:: Try it ::
Each line of the data should be duplicated precisely.

:: Source material ::
::::

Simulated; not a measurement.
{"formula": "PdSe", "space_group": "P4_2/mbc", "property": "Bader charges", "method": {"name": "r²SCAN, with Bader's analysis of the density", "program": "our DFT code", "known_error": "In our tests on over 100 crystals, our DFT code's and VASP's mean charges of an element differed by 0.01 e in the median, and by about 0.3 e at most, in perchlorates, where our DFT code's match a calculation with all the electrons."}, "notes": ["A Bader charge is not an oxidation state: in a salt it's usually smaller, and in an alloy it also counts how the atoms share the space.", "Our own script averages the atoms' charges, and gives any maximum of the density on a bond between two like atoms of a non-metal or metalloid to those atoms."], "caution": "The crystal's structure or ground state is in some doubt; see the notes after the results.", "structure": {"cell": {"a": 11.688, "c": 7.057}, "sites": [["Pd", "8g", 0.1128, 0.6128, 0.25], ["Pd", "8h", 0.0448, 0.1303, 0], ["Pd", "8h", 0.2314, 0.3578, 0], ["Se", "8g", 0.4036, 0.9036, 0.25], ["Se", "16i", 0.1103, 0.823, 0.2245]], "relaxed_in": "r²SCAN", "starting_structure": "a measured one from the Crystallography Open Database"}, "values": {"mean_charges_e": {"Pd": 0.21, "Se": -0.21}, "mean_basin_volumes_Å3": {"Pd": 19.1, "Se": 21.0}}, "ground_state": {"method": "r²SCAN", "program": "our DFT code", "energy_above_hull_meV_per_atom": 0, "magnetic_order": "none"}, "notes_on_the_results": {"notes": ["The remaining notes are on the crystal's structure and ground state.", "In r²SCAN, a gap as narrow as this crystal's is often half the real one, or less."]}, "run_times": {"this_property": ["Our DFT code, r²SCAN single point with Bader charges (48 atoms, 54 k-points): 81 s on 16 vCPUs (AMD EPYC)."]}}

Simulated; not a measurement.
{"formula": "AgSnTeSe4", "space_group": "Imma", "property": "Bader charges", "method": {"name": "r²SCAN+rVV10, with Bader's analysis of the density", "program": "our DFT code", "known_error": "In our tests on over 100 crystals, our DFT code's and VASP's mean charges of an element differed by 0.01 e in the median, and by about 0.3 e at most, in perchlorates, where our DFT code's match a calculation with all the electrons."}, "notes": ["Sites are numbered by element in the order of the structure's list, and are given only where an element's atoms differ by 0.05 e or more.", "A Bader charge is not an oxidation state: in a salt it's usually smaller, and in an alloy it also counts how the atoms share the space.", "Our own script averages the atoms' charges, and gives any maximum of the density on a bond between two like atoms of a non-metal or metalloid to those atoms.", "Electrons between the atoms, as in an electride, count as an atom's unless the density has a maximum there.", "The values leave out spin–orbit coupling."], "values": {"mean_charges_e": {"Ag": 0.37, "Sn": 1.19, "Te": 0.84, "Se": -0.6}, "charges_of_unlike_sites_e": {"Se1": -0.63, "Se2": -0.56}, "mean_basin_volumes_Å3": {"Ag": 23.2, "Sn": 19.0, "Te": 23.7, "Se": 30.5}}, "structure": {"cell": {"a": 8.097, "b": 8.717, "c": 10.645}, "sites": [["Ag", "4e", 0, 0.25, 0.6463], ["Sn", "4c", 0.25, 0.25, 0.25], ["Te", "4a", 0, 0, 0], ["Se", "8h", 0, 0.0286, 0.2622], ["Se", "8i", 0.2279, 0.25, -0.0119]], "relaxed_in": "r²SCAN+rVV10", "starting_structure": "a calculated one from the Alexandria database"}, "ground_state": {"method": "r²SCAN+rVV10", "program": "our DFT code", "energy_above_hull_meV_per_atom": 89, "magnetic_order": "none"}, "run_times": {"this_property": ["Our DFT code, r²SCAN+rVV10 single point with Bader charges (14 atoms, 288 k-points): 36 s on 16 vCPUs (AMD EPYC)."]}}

::::

:: Exercise result ::
Simulated; not a measurement.
{"formula": "PdSe", "space_group": "P4_2/mbc", "property": "Bader charges", "method": {"name": "r²SCAN, with Bader's analysis of the density", "program": "our DFT code", "known_error": "In our tests on over 100 crystals, our DFT code's and VASP's mean charges of an element differed by 0.01 e in the median, and by about 0.3 e at most, in perchlorates, where our DFT code's match a calculation with all the electrons."}, "notes": ["A Bader charge is not an oxidation state: in a salt it's usually smaller, and in an alloy it also counts how the atoms share the space.", "Our own script averages the atoms' charges, and gives any maximum of the density on a bond between two like atoms of a non-metal or metalloid to those atoms."], "caution": "The crystal's structure or ground state is in some doubt; see the notes after the results.", "structure": {"cell": {"a": 11.688, "c": 7.057}, "sites": [["Pd", "8g", 0.1128, 0.6128, 0.25], ["Pd", "8h", 0.0448, 0.1303, 0], ["Pd", "8h", 0.2314, 0.3578, 0], ["Se", "8g", 0.4036, 0.9036, 0.25], ["Se", "16i", 0.1103, 0.823, 0.2245]], "relaxed_in": "r²SCAN", "starting_structure": "a measured one from the Crystallography Open Database"}, "values": {"mean_charges_e": {"Pd": 0.21, "Se": -0.21}, "mean_basin_volumes_Å3": {"Pd": 19.1, "Se": 21.0}}, "ground_state": {"method": "r²SCAN", "program": "our DFT code", "energy_above_hull_meV_per_atom": 0, "magnetic_order": "none"}, "notes_on_the_results": {"notes": ["The remaining notes are on the crystal's structure and ground state.", "In r²SCAN, a gap as narrow as this crystal's is often half the real one, or less."]}, "run_times": {"this_property": ["Our DFT code, r²SCAN single point with Bader charges (48 atoms, 54 k-points): 81 s on 16 vCPUs (AMD EPYC)."]}}

Simulated; not a measurement.
{"formula": "AgSnTeSe4", "space_group": "Imma", "property": "Bader charges", "method": {"name": "r²SCAN+rVV10, with Bader's analysis of the density", "program": "our DFT code", "known_error": "In our tests on over 100 crystals, our DFT code's and VASP's mean charges of an element differed by 0.01 e in the median, and by about 0.3 e at most, in perchlorates, where our DFT code's match a calculation with all the electrons."}, "notes": ["Sites are numbered by element in the order of the structure's list, and are given only where an element's atoms differ by 0.05 e or more.", "A Bader charge is not an oxidation state: in a salt it's usually smaller, and in an alloy it also counts how the atoms share the space.", "Our own script averages the atoms' charges, and gives any maximum of the density on a bond between two like atoms of a non-metal or metalloid to those atoms.", "Electrons between the atoms, as in an electride, count as an atom's unless the density has a maximum there.", "The values leave out spin–orbit coupling."], "values": {"mean_charges_e": {"Ag": 0.37, "Sn": 1.19, "Te": 0.84, "Se": -0.6}, "charges_of_unlike_sites_e": {"Se1": -0.63, "Se2": -0.56}, "mean_basin_volumes_Å3": {"Ag": 23.2, "Sn": 19.0, "Te": 23.7, "Se": 30.5}}, "structure": {"cell": {"a": 8.097, "b": 8.717, "c": 10.645}, "sites": [["Ag", "4e", 0, 0.25, 0.6463], ["Sn", "4c", 0.25, 0.25, 0.25], ["Te", "4a", 0, 0, 0], ["Se", "8h", 0, 0.0286, 0.2622], ["Se", "8i", 0.2279, 0.25, -0.0119]], "relaxed_in": "r²SCAN+rVV10", "starting_structure": "a calculated one from the Alexandria database"}, "ground_state": {"method": "r²SCAN+rVV10", "program": "our DFT code", "energy_above_hull_meV_per_atom": 89, "magnetic_order": "none"}, "run_times": {"this_property": ["Our DFT code, r²SCAN+rVV10 single point with Bader charges (14 atoms, 288 k-points): 36 s on 16 vCPUs (AMD EPYC)."]}}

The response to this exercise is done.